■ Problem description ■
Find the line with "PBEsol & - & 2.54 \\" in the data below, then restate it and all remaining lines exactly, adding nothing.

====== Provided records

Calculated properties

| Formula | Symmetry | Method | Result |
|---|---|---|---|
| monoclinic CdMn<sub>2</sub>Br<sub>6</sub> | C2/m, no. 12 | r2SCAN+U+rVV10 | net spin moment 0.0 Bohr magnetons per atom |
| orthorhombic AgAu<sub>6</sub>Ga<sub>2</sub> | Amm2, no. 38 | r2SCAN | volume per atom 17 A^3/atom |
| tetragonal Y<sub>5</sub>Ir<sub>2</sub>Ag | I4/mcm, no. 140 | r2SCAN | plasma energy 2.19 eV; r.m.s. Fermi speed 2.70 ×10⁵ m/s; product of resistivity and mean free path 29.5 ×10⁻¹⁶ Ω m²; minimum plasma energy ħω_p 2.03 eV; ħω_p (max) 2.27 eV; ρλ product along the best axis 28.0 ×10⁻¹⁶ Ω m² |
| Cs3Rb2TlBr6 | C2/m | r2SCAN+rVV10 | stiffness matrix element C<sub>44</sub> 16.9 GPa; stiffness matrix element C<sub>55</sub> 5.0 GPa; stiffness matrix element C<sub>66</sub> 3.4 GPa; stiffness matrix element C<sub>15</sub> 6.1 GPa; stiffness matrix element C<sub>25</sub> -3.5 GPa; stiffness matrix element C<sub>35</sub> -3.2 GPa |
| rhombohedral CsBe<sub>2</sub>NpCl<sub>8</sub> | R-3, no. 148 | r2SCAN+rVV10 | Np spin moment magnitude (with SOC) 3.57 Bohr magnetons; net spin moment with SOC 3.88 μB per formula unit |
| tetragonal Sr<sub>4</sub>SbSe<sub>2</sub>Cl | I4/mmm, no. 139 | r2SCAN+rVV10 | energy offset between the first and second valence bands 0.00 eV |
| orthorhombic ordered SnAs<sub>0.5</sub>P<sub>0.5</sub> | Amm2, no. 38 | r2SCAN | stiffness matrix element C<sub>44</sub> 20.8 GPa; stiffness matrix element C<sub>55</sub> 22.2 GPa; stiffness matrix element C<sub>66</sub> 53.8 GPa |
| tetragonal CaMgPd<sub>6</sub> | P4/mmm, no. 123 | r2SCAN | reflectance at 450 nm 52 %; reflectance at 550 nm 55 %; reflectance at 633 nm 54 %; reflectance at 650 nm 54 % |
| CuHF3 | P21/c | HSE06 | largest magnitude of the magnetisation integrated over one Cu-centred atomic sphere 0.82 Bohr magnetons |
| Nb7Te12 | C2/m | HSE06 | calculated band gap E<sub>g</sub> 0.0 eV |
| hexagonal Y<sub>3</sub>Ir<sub>2</sub>AuIn<sub>3</sub> | P-62m, no. 189 | r2SCAN | calculated band gap with SOC 0.00 eV |
| hexagonal Co<sub>6</sub>AgP<sub>4</sub> | P-6m2, no. 187 | r2SCAN | plasma energy 2.02 eV; r.m.s. Fermi speed 2.98 ×10⁵ m/s; product of resistivity and mean free path 40.8 ×10⁻¹⁶ Ω m²; minimum plasma energy ħω_p 1.92 eV; ħω_p (max) 2.21 eV; ρλ product along the best axis 31.2 ×10⁻¹⁶ Ω m² |
| K3AcAs2S8 | C2/c | r2SCAN+rVV10 | electric field gradient (EFG) V<sub>zz</sub> at actinium nuclei -11.6 ×10²¹ V/m²; asymmetry parameter of the electric field gradient at Ac 0.08; electric field gradient (EFG) V<sub>zz</sub> at arsenic nuclei -4.75 ×10²¹ V/m²; asymmetry parameter of the electric field gradient at As 0.36; magnitude of e²qQ/h at the As site 35.8 MHz; highest-frequency As NQR line 18.3 MHz |
| monoclinic ordered CsBa<sub>0.5</sub>Sr<sub>0.5</sub>Br<sub>3</sub> | P2<sub>1</sub>/c, no. 14 | r2SCAN+rVV10 shifted to the HSE06 gap | n<sub>∞</sub> 1.69; electronic dielectric constant 2.84; 589 nm refractive index 1.71; Δn (long-wavelength limit) 0.007; 589 nm birefringence 0.008; Abbe's number 36 |
| WMnLi4O6 | C2, monoclinic | r2SCAN+U | effective density of states at the valence band edge at room temperature 6.7e+20 cm⁻³; E(VB) − E(VB−1) in the spin channel of the valence-band maximum 0.05 eV; energy separation between the spin-up and spin-down valence-band maxima 2.06 eV |
| tetragonal NiIr<sub>5</sub>Ga<sub>4</sub> | P4/mmm, no. 123 | r2SCAN | unscreened Drude ħω_p 4.14 eV; lowest unscreened intraband plasma energy over electric-field directions 3.18 eV; lowest plasmon frequency 20.27 eV; solar absorptance of an opaque sample 44 %; VLT (10 nm film) 21 %; hyperbolic window width 0.00 eV |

Calculated properties

ZrPtP2F2 [Pm], isolated sheet, 1-layer slab by rev-vdW-DF2 (remark: doubtful) → workfunction 4.99 eV
Li3YBi2 [P-3m1], (10-10) surface, 16.1 Å film by PBEsol → workfunction 3.64 eV
BaIn4, (100)-cut slab, roughly 7 Å in thickness, outermost In sites occupied by Mg by PBEsol → workfunction 3.38 eV
TiOCl [Pmmn], sheet, 1 layer by rev-vdW-DF2 (remark: doubtful) → workfunction 5.35 eV
(11-20) MoRuN2 surface [P6_3/mmc], d_slab = 4.3 Å by optB88-vdW → workfunction 4.69 eV
(100) D023 ZrAl3 surface, d_slab = 8.0 Å by r2SCAN+D3(BJ) → workfunction 4.30 eV; vs experiment: ZrAl3 (phase not stated): work function = 3.31 eV (1400 K, approximate)
HfTeS2, tellurium-site bismuth in a sheet, 25% Bi-doped by PBE (remark: doubtful) → workfunction 4.61 eV
GeBiSbSe4 [R3m], sheet, 2 layers by HSE06 (remark: doubtful: the step to a band edge, which was taken from another method's bands, may not hold here) → workfunction 4.88 eV
(11-20) ZrTi2NbN4 surface [R3m], d_slab = 4.6 Å by PBEsol → workfunction 3.36 eV
(010) Mo2GeSi3 surface [Amm2], d_slab = 9.1 Å by PBEsol → workfunction 4.29 eV
BaAl4, (100)-cut slab, roughly 9 Å in thickness, outermost Al sites occupied by Zn by PBE → workfunction 3.32 eV
(110) VWGe2Si2 surface [P4/mmm], d_slab = 9.1 Å by PBEsol → workfunction 4.31 eV
ScAu2, (001)-cut slab, thickness t ≈ 13 Å by RPBE → workfunction 4.65 eV
Ag, (0001)-cut slab, roughly 14 Å in thickness, outermost Ag sites occupied by Cu by PBE → workfunction 4.30 eV
PtFe3, (111)-cut slab, roughly 8 Å in thickness, outermost Pt sites occupied by Ni by PBEsol → workfunction 4.82 eV
(001) B1 NbC surface, d_slab = 6.7 Å by PBE → workfunction 3.50 eV; vs experiment: NbC (Fm-3m): work function = 4.1 eV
First-principles data

| Crystal | Space group | Case | Functional | Root-mean-square displacement of Pd along one axis at 298 K by r2SCAN [Å] |
|---|---|---|---|---|
| PdLaSb | F-43m, cubic | element: Pd | r2SCAN, harmonic | 0.118 |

Computed values

r2SCAN+rVV10 run on hexagonal GaTe in P63/mmc, No. 194, temperature: 300, grain: 50 finished: lattice thermal conductivity along [001] at room temperature obtained by solving the BTE with r2SCAN force constants = 1.77 W m⁻¹ K⁻¹, lattice thermal conductivity relative to bulk for a grain size of 50 nm at room temperature (dispersion-corrected r2SCAN) = 34 % [measured: GaTe (C2/m): thermal conductivity 8 W/(m K) (single crystal, 300 K, laser flash)]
formula & space group & case & theory & remark & formation energy E$_{f}$ [eV] \\
\hline
triclinic Sc$_{6}$GeAs$_{2}$Te$_{3}$ & No. 2 & neutral V$_{\mathrm{Sc}}$ (next to 3 As and 3 Te), 36-atom cell, μ$_{i}$ = μ$_{i}$(pure element) & PBEsol & - & 2.54 \\
monoclinic Ag$_{5}$CuAl$_{4}$ & No. 6 & neutral V$_{\mathrm{Ag}}$ (site 5 of 5), 40-atom cell, μ$_{i}$ = μ$_{i}$(pure element) & BEEF-vdW & doubtful: it includes the strain energy of another functional's geometry & 0.54 \\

============

■ Solution to the exercise ■
triclinic Sc$_{6}$GeAs$_{2}$Te$_{3}$ & No. 2 & neutral V$_{\mathrm{Sc}}$ (next to 3 As and 3 Te), 36-atom cell, μ$_{i}$ = μ$_{i}$(pure element) & PBEsol & - & 2.54 \\
monoclinic Ag$_{5}$CuAl$_{4}$ & No. 6 & neutral V$_{\mathrm{Ag}}$ (site 5 of 5), 40-atom cell, μ$_{i}$ = μ$_{i}$(pure element) & BEEF-vdW & doubtful: it includes the strain energy of another functional's geometry & 0.54 \\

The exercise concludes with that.